Your task –
Exactly the lines from the opening of the records through the line containing "crystal, case, method, remark, result" should be copied, with both included.

Records drawn from a dataset

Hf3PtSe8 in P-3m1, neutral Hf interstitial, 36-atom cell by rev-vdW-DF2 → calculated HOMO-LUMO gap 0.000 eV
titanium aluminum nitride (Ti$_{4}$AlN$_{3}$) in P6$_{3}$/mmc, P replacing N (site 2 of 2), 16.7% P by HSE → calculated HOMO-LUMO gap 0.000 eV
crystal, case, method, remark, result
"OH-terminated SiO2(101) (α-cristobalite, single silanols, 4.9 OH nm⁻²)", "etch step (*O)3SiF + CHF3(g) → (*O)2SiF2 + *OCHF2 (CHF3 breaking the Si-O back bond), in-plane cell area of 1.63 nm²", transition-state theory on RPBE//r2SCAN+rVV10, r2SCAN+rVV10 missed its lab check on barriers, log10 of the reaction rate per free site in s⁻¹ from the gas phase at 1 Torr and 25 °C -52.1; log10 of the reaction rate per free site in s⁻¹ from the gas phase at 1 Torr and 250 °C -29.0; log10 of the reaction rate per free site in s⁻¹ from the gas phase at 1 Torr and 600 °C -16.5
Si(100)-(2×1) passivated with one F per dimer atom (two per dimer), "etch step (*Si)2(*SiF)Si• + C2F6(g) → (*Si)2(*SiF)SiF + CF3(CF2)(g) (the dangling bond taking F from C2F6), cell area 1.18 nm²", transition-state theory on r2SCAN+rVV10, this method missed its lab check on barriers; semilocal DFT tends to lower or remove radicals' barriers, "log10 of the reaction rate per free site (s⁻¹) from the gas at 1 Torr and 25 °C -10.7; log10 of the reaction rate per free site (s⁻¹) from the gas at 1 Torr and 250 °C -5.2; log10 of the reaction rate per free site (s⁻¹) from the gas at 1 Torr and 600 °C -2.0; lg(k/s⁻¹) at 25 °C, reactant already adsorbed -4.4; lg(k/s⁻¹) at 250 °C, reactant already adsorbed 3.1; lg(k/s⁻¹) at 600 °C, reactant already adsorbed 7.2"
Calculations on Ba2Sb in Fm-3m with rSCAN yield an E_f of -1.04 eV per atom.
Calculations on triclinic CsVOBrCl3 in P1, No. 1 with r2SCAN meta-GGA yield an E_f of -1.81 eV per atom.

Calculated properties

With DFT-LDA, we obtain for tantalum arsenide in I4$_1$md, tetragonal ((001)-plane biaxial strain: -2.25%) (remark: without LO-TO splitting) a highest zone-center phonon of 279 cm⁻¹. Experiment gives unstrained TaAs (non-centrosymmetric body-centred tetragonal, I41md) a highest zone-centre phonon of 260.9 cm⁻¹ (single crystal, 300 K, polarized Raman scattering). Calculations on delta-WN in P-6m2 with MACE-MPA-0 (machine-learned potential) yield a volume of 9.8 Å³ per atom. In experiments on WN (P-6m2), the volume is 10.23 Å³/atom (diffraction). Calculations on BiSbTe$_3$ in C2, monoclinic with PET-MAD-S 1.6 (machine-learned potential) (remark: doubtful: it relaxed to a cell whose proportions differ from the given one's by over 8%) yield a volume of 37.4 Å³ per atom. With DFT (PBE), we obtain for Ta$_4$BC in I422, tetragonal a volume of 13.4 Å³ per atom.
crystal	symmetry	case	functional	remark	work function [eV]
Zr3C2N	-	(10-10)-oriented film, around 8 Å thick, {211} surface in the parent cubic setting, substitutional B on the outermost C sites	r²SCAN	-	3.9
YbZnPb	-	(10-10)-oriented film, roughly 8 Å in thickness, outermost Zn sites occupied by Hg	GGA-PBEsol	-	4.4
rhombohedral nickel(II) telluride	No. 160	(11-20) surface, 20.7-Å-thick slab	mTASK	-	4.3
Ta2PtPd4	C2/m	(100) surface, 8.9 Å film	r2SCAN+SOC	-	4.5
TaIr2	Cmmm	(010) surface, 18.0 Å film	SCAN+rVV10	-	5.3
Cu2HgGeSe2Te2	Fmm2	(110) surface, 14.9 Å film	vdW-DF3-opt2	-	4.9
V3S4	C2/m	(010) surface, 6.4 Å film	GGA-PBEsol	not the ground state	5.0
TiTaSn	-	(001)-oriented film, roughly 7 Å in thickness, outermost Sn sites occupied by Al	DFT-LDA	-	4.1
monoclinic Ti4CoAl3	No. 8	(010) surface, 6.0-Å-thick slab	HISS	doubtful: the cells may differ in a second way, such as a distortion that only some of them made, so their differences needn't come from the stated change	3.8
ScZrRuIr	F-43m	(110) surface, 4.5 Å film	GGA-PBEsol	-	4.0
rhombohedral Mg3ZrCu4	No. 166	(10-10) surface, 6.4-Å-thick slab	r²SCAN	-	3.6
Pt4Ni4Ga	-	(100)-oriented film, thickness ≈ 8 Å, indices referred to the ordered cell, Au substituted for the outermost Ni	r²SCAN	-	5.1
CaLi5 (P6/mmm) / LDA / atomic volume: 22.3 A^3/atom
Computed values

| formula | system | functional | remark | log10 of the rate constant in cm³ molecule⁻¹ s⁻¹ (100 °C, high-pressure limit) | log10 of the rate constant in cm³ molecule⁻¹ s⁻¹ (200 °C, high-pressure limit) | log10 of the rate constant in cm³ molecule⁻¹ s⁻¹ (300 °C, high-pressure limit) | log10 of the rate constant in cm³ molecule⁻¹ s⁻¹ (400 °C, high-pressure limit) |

Expected answer –
Hf3PtSe8 in P-3m1, neutral Hf interstitial, 36-atom cell by rev-vdW-DF2 → calculated HOMO-LUMO gap 0.000 eV
titanium aluminum nitride (Ti$_{4}$AlN$_{3}$) in P6$_{3}$/mmc, P replacing N (site 2 of 2), 16.7% P by HSE → calculated HOMO-LUMO gap 0.000 eV
crystal, case, method, remark, result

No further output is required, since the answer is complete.